BRIEF
Your task is to copy the lines of the data below from the line holding "Crystal; Space group;" through the line holding "PbAg2GeS3Se; P21; -;", inclusive, exactly and with nothing added.

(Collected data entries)
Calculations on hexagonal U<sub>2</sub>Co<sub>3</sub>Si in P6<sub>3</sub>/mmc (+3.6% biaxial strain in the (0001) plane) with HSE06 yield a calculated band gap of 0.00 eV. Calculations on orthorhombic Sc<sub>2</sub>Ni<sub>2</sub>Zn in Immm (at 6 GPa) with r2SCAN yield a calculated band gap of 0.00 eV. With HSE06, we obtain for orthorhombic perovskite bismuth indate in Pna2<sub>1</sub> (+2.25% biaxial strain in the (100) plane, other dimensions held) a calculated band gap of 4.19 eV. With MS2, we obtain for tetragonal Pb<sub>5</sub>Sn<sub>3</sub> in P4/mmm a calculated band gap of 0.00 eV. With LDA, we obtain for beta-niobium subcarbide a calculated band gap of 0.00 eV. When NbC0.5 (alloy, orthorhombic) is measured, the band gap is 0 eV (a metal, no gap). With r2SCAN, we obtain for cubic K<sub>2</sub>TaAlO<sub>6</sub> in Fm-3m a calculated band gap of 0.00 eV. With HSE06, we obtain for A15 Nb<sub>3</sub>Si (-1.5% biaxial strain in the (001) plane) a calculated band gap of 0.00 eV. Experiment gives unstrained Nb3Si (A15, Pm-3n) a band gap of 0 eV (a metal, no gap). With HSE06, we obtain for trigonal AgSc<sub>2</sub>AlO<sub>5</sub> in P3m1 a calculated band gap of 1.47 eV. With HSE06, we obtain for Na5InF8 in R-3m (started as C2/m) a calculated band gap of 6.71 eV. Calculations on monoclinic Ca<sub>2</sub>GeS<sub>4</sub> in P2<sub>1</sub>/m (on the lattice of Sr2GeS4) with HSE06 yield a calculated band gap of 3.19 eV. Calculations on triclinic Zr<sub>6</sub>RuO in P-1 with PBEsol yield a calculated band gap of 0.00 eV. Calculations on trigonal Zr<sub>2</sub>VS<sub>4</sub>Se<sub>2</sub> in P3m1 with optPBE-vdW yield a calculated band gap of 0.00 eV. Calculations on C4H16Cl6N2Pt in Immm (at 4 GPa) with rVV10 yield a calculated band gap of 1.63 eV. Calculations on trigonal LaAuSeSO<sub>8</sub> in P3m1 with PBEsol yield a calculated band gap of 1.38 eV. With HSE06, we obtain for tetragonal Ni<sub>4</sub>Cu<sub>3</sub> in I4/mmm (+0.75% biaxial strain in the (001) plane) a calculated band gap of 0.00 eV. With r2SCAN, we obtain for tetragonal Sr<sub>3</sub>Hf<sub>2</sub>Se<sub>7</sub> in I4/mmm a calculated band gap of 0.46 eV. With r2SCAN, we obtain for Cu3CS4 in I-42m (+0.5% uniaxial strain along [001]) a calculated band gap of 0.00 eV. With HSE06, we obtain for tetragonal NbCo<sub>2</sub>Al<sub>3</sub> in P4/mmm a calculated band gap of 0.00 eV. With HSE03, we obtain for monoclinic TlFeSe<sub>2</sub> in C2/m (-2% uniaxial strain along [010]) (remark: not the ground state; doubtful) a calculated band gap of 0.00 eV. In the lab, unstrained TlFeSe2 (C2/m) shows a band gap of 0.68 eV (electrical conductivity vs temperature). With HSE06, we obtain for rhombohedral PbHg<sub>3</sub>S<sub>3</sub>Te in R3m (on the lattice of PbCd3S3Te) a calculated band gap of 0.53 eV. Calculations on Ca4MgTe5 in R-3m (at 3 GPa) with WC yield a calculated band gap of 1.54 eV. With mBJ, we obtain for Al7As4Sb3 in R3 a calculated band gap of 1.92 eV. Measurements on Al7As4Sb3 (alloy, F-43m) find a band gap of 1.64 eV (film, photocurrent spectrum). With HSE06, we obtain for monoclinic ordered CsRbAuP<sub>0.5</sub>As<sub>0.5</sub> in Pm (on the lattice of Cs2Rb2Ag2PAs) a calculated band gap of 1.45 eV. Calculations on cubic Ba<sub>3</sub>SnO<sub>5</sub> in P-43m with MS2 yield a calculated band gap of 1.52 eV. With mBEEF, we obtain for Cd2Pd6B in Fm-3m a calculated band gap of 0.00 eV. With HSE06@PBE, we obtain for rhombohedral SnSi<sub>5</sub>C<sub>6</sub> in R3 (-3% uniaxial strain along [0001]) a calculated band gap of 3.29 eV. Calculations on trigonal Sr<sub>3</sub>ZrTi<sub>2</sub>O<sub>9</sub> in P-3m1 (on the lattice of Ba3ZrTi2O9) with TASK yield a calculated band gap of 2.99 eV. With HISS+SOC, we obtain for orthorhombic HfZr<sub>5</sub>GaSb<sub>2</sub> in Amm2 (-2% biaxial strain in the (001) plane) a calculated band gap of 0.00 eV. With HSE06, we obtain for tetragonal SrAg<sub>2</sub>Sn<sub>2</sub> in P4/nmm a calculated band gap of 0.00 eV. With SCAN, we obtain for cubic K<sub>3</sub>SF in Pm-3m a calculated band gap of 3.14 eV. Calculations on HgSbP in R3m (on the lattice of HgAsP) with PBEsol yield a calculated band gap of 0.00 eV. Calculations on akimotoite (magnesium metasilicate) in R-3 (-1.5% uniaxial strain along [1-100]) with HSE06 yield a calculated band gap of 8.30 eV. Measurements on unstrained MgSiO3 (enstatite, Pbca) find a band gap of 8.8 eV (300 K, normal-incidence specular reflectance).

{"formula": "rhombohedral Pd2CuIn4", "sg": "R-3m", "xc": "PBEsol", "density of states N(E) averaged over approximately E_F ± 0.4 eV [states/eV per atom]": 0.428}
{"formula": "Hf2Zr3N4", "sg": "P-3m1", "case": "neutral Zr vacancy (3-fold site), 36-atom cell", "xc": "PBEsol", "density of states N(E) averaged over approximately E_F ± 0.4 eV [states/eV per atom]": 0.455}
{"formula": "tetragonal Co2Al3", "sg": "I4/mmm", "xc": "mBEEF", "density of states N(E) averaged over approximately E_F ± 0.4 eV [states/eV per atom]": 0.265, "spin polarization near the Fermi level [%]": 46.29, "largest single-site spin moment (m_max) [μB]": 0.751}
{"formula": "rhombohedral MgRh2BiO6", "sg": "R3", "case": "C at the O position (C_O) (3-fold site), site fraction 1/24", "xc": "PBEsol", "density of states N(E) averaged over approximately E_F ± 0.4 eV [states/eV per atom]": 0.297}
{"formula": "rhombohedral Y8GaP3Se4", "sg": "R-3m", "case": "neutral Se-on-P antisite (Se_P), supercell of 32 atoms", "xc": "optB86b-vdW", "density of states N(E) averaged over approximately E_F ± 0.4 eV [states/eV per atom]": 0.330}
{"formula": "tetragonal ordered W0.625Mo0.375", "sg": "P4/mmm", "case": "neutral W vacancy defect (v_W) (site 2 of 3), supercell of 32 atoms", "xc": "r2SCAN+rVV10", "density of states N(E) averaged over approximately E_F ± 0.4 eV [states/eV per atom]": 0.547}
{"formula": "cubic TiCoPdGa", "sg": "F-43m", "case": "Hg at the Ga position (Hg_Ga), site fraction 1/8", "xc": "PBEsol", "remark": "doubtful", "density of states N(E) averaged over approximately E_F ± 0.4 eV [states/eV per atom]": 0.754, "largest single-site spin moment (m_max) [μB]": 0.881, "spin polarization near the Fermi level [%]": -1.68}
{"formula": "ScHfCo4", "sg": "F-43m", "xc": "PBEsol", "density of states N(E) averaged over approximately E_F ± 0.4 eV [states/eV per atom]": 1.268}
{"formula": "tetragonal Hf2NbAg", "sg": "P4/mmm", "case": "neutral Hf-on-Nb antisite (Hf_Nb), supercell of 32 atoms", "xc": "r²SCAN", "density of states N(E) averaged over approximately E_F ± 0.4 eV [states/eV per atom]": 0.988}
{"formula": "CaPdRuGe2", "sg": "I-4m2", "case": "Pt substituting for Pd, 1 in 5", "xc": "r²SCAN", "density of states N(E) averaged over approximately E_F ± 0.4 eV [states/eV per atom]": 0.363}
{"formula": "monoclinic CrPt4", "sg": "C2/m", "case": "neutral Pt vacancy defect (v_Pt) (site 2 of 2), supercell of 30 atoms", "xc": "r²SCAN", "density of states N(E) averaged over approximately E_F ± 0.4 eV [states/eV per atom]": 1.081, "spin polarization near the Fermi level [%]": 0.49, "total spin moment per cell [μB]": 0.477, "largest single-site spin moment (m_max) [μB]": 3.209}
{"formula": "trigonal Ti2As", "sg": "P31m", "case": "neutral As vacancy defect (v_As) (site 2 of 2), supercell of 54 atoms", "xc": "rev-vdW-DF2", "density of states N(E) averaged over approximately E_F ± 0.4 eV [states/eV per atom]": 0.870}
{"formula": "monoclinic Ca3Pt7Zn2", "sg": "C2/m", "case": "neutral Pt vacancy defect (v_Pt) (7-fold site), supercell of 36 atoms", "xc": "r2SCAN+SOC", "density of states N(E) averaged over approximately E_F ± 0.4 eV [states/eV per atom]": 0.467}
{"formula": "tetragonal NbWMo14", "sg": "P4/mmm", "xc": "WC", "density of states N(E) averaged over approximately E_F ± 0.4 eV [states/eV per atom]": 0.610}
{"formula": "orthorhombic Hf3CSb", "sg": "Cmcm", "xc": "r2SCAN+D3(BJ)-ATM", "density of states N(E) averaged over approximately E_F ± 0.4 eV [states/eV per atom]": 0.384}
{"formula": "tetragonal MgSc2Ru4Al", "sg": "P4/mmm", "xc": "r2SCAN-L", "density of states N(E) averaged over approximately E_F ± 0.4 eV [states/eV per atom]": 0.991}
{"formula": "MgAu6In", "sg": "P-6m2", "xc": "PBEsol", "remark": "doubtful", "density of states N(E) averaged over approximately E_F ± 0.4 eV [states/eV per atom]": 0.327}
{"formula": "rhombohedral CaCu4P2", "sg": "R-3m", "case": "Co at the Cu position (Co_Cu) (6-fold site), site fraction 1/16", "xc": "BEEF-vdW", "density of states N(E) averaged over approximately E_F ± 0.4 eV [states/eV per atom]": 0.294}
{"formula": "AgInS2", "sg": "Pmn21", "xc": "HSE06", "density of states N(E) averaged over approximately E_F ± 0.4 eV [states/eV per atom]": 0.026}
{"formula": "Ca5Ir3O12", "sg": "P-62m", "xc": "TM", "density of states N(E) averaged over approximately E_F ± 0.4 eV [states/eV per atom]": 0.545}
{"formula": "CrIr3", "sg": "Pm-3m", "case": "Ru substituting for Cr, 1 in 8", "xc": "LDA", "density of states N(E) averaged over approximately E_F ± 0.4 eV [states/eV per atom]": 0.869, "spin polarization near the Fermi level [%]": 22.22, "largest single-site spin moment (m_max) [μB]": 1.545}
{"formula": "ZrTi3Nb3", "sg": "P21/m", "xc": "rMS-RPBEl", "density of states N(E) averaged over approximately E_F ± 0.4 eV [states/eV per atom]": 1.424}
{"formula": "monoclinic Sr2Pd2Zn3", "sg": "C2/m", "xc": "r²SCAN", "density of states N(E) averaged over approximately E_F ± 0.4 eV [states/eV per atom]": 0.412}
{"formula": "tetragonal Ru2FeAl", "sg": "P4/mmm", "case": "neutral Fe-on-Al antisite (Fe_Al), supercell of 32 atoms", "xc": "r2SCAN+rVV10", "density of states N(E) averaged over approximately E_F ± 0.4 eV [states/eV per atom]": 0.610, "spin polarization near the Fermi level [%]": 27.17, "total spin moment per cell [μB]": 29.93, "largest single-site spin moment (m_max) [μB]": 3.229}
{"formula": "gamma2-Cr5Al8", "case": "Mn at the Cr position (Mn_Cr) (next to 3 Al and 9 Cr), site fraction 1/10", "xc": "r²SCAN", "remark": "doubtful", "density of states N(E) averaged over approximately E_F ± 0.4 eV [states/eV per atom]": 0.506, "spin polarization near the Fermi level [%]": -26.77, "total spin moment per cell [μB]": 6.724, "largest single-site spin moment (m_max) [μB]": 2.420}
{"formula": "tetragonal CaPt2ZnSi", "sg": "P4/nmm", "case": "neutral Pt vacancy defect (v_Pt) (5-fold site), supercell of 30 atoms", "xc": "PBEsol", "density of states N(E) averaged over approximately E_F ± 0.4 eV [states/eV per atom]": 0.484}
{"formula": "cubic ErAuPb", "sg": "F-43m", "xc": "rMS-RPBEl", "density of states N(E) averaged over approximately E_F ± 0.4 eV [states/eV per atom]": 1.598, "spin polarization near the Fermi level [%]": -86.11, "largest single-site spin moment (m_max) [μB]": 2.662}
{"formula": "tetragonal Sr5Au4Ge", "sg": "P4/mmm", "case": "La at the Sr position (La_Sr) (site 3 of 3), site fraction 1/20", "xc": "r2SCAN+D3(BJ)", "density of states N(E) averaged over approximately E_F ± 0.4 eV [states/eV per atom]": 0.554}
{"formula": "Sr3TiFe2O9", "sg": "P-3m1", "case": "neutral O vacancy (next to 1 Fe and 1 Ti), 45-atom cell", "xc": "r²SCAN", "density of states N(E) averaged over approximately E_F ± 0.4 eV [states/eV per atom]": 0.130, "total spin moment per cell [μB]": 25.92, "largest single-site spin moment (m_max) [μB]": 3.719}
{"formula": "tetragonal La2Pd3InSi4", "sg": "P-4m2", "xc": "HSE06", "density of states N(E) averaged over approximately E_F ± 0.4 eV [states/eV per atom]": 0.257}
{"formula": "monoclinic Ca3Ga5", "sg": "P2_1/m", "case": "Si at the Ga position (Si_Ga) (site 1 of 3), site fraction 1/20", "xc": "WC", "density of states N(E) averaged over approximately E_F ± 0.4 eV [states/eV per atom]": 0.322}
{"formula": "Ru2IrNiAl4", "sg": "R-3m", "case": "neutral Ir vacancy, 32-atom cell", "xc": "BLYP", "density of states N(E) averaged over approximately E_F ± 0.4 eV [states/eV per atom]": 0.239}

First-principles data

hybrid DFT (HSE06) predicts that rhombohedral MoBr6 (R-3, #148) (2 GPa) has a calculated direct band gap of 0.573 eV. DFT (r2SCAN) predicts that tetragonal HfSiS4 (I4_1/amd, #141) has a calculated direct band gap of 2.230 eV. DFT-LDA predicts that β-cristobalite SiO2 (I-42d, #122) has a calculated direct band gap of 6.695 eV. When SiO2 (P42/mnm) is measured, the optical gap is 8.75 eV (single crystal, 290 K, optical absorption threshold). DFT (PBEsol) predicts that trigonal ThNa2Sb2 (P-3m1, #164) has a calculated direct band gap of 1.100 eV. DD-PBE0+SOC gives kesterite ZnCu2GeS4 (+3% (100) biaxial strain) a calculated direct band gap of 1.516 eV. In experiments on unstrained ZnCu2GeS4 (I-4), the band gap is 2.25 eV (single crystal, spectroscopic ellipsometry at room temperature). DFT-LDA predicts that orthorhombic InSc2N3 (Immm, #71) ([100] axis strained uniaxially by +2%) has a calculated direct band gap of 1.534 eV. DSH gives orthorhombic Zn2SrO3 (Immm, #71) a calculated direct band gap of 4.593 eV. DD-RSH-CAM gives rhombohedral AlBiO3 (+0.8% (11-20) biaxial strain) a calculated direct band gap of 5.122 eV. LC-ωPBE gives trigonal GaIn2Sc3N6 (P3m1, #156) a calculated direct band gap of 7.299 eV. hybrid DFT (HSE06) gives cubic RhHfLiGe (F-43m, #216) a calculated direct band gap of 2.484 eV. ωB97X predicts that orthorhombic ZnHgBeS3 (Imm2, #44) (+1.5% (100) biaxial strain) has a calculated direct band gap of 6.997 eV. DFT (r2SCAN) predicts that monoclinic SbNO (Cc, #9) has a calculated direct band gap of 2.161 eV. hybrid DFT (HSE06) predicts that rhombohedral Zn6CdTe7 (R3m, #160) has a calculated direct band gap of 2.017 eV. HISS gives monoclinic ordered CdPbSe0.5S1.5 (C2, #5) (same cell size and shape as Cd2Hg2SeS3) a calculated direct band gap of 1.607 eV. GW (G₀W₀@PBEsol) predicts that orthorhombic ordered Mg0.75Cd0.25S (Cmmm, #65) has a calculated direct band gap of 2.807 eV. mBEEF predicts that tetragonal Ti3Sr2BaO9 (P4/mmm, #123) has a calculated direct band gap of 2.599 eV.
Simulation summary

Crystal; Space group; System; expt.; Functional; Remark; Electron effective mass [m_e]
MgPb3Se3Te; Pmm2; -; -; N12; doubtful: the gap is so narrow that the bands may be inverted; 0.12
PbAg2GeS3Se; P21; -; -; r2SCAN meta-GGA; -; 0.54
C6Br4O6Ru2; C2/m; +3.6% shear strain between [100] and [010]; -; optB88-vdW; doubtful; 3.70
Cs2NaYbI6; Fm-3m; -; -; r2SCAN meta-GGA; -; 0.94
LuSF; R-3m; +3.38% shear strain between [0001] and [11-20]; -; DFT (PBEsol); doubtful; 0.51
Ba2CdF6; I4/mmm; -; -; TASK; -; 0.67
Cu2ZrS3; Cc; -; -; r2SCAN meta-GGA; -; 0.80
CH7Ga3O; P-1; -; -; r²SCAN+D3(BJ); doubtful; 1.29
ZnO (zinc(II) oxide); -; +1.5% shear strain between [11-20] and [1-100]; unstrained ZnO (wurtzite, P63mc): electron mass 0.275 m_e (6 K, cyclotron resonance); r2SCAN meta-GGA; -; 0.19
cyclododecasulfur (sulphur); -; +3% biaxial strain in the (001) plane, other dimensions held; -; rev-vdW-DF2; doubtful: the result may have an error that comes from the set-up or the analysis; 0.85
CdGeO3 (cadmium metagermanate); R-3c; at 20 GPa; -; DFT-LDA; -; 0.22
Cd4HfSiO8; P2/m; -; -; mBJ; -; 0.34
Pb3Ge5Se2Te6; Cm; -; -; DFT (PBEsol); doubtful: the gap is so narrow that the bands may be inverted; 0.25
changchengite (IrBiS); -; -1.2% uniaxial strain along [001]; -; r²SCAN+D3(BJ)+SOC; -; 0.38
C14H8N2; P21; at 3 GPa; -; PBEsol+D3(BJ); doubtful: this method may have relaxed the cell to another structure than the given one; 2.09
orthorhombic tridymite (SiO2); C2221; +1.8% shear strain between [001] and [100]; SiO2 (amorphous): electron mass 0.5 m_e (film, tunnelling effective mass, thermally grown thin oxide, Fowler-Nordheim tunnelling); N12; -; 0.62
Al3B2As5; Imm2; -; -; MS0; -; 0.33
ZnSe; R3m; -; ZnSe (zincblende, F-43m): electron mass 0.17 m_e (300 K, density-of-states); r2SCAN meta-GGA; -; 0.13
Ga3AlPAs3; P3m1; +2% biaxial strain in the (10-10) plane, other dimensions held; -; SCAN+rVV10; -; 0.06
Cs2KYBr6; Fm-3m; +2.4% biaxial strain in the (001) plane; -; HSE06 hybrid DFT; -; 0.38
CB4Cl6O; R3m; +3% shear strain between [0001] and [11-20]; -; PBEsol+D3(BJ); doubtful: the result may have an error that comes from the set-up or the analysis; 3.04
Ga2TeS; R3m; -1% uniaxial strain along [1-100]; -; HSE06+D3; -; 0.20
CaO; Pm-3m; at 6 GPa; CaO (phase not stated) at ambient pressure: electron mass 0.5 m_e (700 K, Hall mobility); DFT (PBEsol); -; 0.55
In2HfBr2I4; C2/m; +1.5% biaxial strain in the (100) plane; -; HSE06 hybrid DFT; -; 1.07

EXERCISE OUTPUT
Crystal; Space group; System; expt.; Functional; Remark; Electron effective mass [m_e]
MgPb3Se3Te; Pmm2; -; -; N12; doubtful: the gap is so narrow that the bands may be inverted; 0.12
PbAg2GeS3Se; P21; -; -; r2SCAN meta-GGA; -; 0.54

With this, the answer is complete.